How an election can change in just a few
weeks. Roughly two weeks ago, Hillary Clinton commanded a roughly six-point
lead in the two-way RealClearPolitics polling average, and a four-point lead
when Gary Johnson and Jill Stein were included. Her lead in the Electoral
College was commanding, and seemingly insurmountable.
Two weeks later, Clinton is still ahead.
But she now leads by just two and a half points in the two-way race, and by a
similar margin in the four-way race—still the candidate to beat, but in a race
far closer than many could have imagined in the aftermath of her triumphant
acceptance of the Democratic nomination a month ago.
State polling results tell a similar
story, with statistical ties in Florida and Ohio, and a somewhat narrowing race
in Pennsylvania and possibly Virginia. New polls out last week from reliably
Democratic Northeastern states like New Jersey and Rhode Island show a much closer
gap than expected, though Clinton still holds a strong single-digit lead there.
Despite all this, Clinton is still ahead
in both national polls and the Electoral College, and state-level polling still
shows struggles for Trump in Arizona and Georgia especially, as well as North
Carolina. If Clinton were to win all three of those states it would offset any
potential lose of Pennsylvania, Florida, or Ohio. And, while Clinton continues
to lose ground due to the twin scandals of her personal email server and
evidence of cronyism at the Clinton Foundation—as well as her blanket smears of
Trump supporters—Trump continues to hurt himself by attacking Republicans like
Jeff Flake and consistently praising Vladimir Putin.

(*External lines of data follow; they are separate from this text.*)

Monoclinic MgAl2Se3S from first principles

MgAl2Se3S was modelled from MgAl2Se4 (P-42m) by replacing 25% of the Se by S in an ordered pattern.

How was it computed?
The geometry is from r2SCAN (our DFT code, 500 eV cutoff) under symmetry constraints. Single-point runs followed with the hybrid HSE06 (VASP). Values from PBEsol (our DFT code) follow a separate relaxation.

Computing times, on virtual CPUs of a shared AMD EPYC server
Method | k-points | One run
r2SCAN (our DFT code) | 5×5×5 | 66 s on 1 CPU
PBEsol (our DFT code) | 5×5×5 | 51 s on 1 CPU
r2SCAN+D3(BJ)-ATM (our DFT code) | 5×5×5 | 36 s on 1 CPU
HSE06 (VASP) | 3×3×3 | not given
DD-RSH-CAM (VASP) | 3×3×3 | not given
HSE06+BSE (VASP) | 8×8×7 | not given
One run is the wall time to compute the 7-atom cell from scratch, at fixed geometry with those k-points, plus any analysis of its bands, orbitals and charges, which differs between methods. One run of DD-RSH-CAM (VASP) leaves out the run for its permittivity. The time of a method with +BSE in its name includes its semilocal bands and screening, but not the run whose gap it borrows.

The formation energy's elemental references include the S8 molecule.

What does the calculation predict?
Property | Method and value
Band gap (eV) | r2SCAN gives 2.63, HSE06 gives 3.03, PBEsol gives 1.97
Formation energy (eV/atom) | r2SCAN gives −1.208, PBEsol gives −0.993
Volume per atom (Å³) | r2SCAN gives 24.43, PBEsol gives 23.97
Mean static permittivity | r2SCAN gives 7.4, PBEsol gives 8.2
Bulk modulus (GPa) | PBEsol gives 43
Harmonic-mean electron mass (m_e) | r2SCAN gives 0.258, PBEsol gives 0.239

In r2SCAN the gap is indirect; the valence edge is mainly Se p. Excitons were added by the Bethe-Salpeter equation (HSE06+BSE, in VASP), on r2SCAN bands moved rigidly to the gap of HSE06. The equation's k-mesh and limited bands can put its refractive index 5% off, or 10% near the absorption edge. HSE06's gap is often 1 to 3 eV too narrow in a wide-gap crystal, and about 1 eV in a thin film, which puts the excitons too low by as much, and an index up to 15% too high. In HSE06+BSE, the mean refractive index at 589 nm is 2.44.

What is known of its stability?
At 0 K, r2SCAN finds no imaginary vibration at the zone centre. Its r2SCAN energy of mixing from MgAl2Se4 and MgAl2S4 in the P-42m structure is +4 meV/atom.

Where are the atoms?
The crystal is monoclinic (Cm). Its primitive cell in POSCAR format:
MgAl2Se3S
1.0
5.3917 0.0274 -0.0353
0.0274 5.3917 -0.0353
-0.0381 -0.0381 5.8826
Mg Al S Se
1 2 1 3
Direct
0.0058 0.0058 0.006
0.4966 0.0039 0.4956
0.0039 0.4966 0.4956
0.2558 0.2558 0.2724
0.2712 0.7363 0.741
0.7305 0.7305 0.2484
0.7363 0.2712 0.741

I’ll admit, my suggestion from July that
Clinton pursue a “Fifty-State Strategy” now seems premature. I somehow underestimated the
hyper-partisanship of today, which ensures that even a candidate as
fundamentally flawed as Donald Trump has the ability to keep the race
reasonably close. Of course, Clinton’s own historic unpopularity, combined with
the reluctance of the electorate to give the same party control of the White
House for twelve straight years, also helps Trump immeasurably. (It’d be
fascinating to see by how much Ted Cruz or Marco Rubio would be ahead right
now, had one of them won the nomination instead.)
I still think that, in the end, Trump
will lose a race that literally any of the sixteen other Republican candidates
in the primary could have won. Trump’s own unpopularity, combined with
Clinton’s innate appeal to many voters as the first woman president, will
eventually put her over the top. But either way, it should be close.